Go With The Flow With Databricks Workflows
An Ask Databricks Q&A on getting started with Databricks Workflows
Another Ask Databricks episode hosted by Advancing Analytics launched (view on Youtube)! 🚀 This time, Roland Fäustlin joined to discuss orchestration using Workflows.
Let’s dive in! 🐬
💡 What is Databricks Workflows? How does it differ from a Job?
Workflows is the pipeline orchestrator that schedules and runs different Jobs, which in turn are collections of tasks. Workflows orchestrates various jobs, managing any interdependencies that may exist.
💼 How does Workflows compare to Airflow, another popular orchestrator?
Workflows is a tool designed to integrate seamlessly with Databricks and facilitate job execution. Compared to Apache Airflow, Workflows offers advantages such as easy integration with Databricks, being a fully managed service, and providing CI/CD support through Databricks Asset Bundles, making it a comprehensive solution within the Databricks ecosystem.
🛠️ User segmentation
Jobs are often segmented based on user type, with analysts leaning towards SQL and embracing Workflows. The tool is evolving to cater to data engineers, making it more versatile and appealing across all user segments.
🔄 Migrating Workflows between environments, CI/CD, and testing
Databricks Asset Bundles streamline workflow migration and deployment, allowing easy source control integration, simplifying CI/CD and testing processes.
🔧 External Triggers and Integration
You can already trigger workflows externally from various orchestrators like Apache Airflow. Just use the Jobs API.
🌟 Best Practices when using an external orchestrator
For efficient operations, creating a workflow within Databricks is recommended, leveraging benefits like cluster reuse between tasks, easy debugging, and seamless code editing. Triggering this Workflow should be easy from any external orchestrator.
⚙️ Workflows and Delta Live Tables
Workflows and Delta Live Tables complement each other. Workflows is great for orchestrating control flows (task 1 first, then the second, etc.). Delta Live Tables optimizes this control flow for you with the end goal in mind. In short, Workflows focuses on control flow, whereas DLT focuses on data flow.
📊 Monitoring and Management
Efficiently manage workflows by analyzing metrics, detecting patterns at Workflow, Job, and Task levels. Additional features like Tags provide insights into costs per workflow group, aiding in effective monitoring and control.
🔄 Making Workflows Dynamic
Jobs already are highly parameterizable, allowing dynamic parameters at the Job level and at the Task level (so-called task values, similar to Apache Airflow’s XComs).
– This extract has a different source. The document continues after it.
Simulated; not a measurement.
{"formula": "Ni4AlSi", "space_group": "C2/m", "property": "electric field gradients and quadrupole couplings", "method": {"name": "r²SCAN", "program": "our DFT code", "known_error": "In our tests on 74 crystals, 83 quadrupole couplings of various elements lay typically 10% from the measured ones, and within 25% four times in five, though small ones can be far off."}, "notes": ["The gradients are for atoms at rest. Vzz is the tensor's principal value of largest size. A coupling is the size of eQVzz/h, for the isotope's tabulated quadrupole moment Q (Stone, IAEA, INDC(NDS)-0833, 2021). A site's number counts its element's sites in the structure's order."], "caution": "Some of these results are doubtful; see the notes after them.", "values": {"sites": {"Ni1": {"Vzz_1e21_V_per_m2": -1.28, "asymmetry": 0.57, "isotope": "61Ni", "quadrupole_coupling_size_MHz": 5.02, "highest_NQR_line_MHz": 2.64}, "Ni2": {"Vzz_1e21_V_per_m2": -1.27, "asymmetry": 0.32, "isotope": "61Ni", "quadrupole_coupling_size_MHz": 4.97, "highest_NQR_line_MHz": 2.52}, "Al": {"Vzz_1e21_V_per_m2": 0.63, "asymmetry": 0.06, "Vzz_axis": "at 75° to its shortest bond (to Ni)", "isotope": "27Al", "quadrupole_coupling_size_MHz": 2.25, "highest_NQR_line_MHz": 0.674}, "Si": {"Vzz_1e21_V_per_m2": -1.22, "asymmetry": 0.8}}}, "structure": {"cell": {"a": 8.891, "b": 2.715, "c": 5.751, "beta": 109.07}, "sites": [["Ni", "4i", 0.336, 0, 0.1847], ["Ni", "4i", 0.3482, 0, 0.6573], ["Al", "2a", 0, 0, 0], ["Si", "2c", 0, 0, 0.5]], "relaxed_in": "r²SCAN", "starting_structure": "a calculated one from the Alexandria database"}, "ground_state": {"method": "r²SCAN", "program": "our DFT code", "energy_above_hull_meV_per_atom": 89, "magnetic_order": "none"}, "notes_on_the_results": {"notes": ["By Löwdin's projections, Al's p orbital along the axis of Vzz holds 0.84 electrons, and the two across it 0.87 each on average. These counts move charge from anions to cations, so they compare only between sites with like neighbours, and to about 0.03 electron. In our tests an imbalance of under 0.2 electron followed the gradient poorly.", "The gradient at Ni1 and Ni2 is less sure than the known error says. In our repeats of gradients over 0.3 × 10²¹ V/m² that passed our other checks, our DFT code's and VASP's sizes differed by over a quarter at 17 of 48 sites of Ni and 12 of 44 of Ir, against 4% of all others.", "At Ni1, Ni2 and Si, a coarser mesh of k-points may change the gradient by up to a quarter, or by 0.04 × 10²¹ V/m² where it is small.", "The remaining notes are on the crystal's structure and ground state.", "The crystal lies 89 meV per atom above another structure of this formula, one built by analogy with a form of Ni₄AlGe, in space group Pmc2_1."]}, "run_times": {"this_property": ["Our DFT code, r²SCAN single point with electric field gradients, 2 runs (6 atoms): 29 s (5,880 k-points) and 30 s (3,159 k-points) on 16 vCPUs (Intel Xeon).", "Our DFT code, r²SCAN single point (6 atoms, 1,470 k-points): 46 s on 4 vCPUs (AMD EPYC).", "Together these used 19 vCPU-minutes."]}}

This enables conditional branching and creating meta-jobs, making workflows more dynamic and adaptable.
🛡️ Integration with Unity Catalog
Workflows seamlessly integrate with Unity Catalog, allowing lineage tracking and triggering based on data changes in Delta tables and triggering based on file arrival, optimizing processes and reducing costs.
🌊 Streaming Jobs with Workflows
For streaming jobs, DLT offers flexible options for batch or continues streaming processing. In the case of continuous streaming jobs, Workflows provides automated restarts, ensuring no loss of data.
🌐 Orchestrating External Tasks
Though orchestrating external taks is already possible today, Databricks aims to make make it even better. Expanding this feature, Databricks will integrate more partners for smoother processes, such as sending emails or triggering jobs in external orchestration tools.
🚀 Future Focus - Serverless
Anticipating the future, the team is most excited about serverless capabilities, envisioning a future where manual cluster sizing becomes a thing of the past, saving time and costs.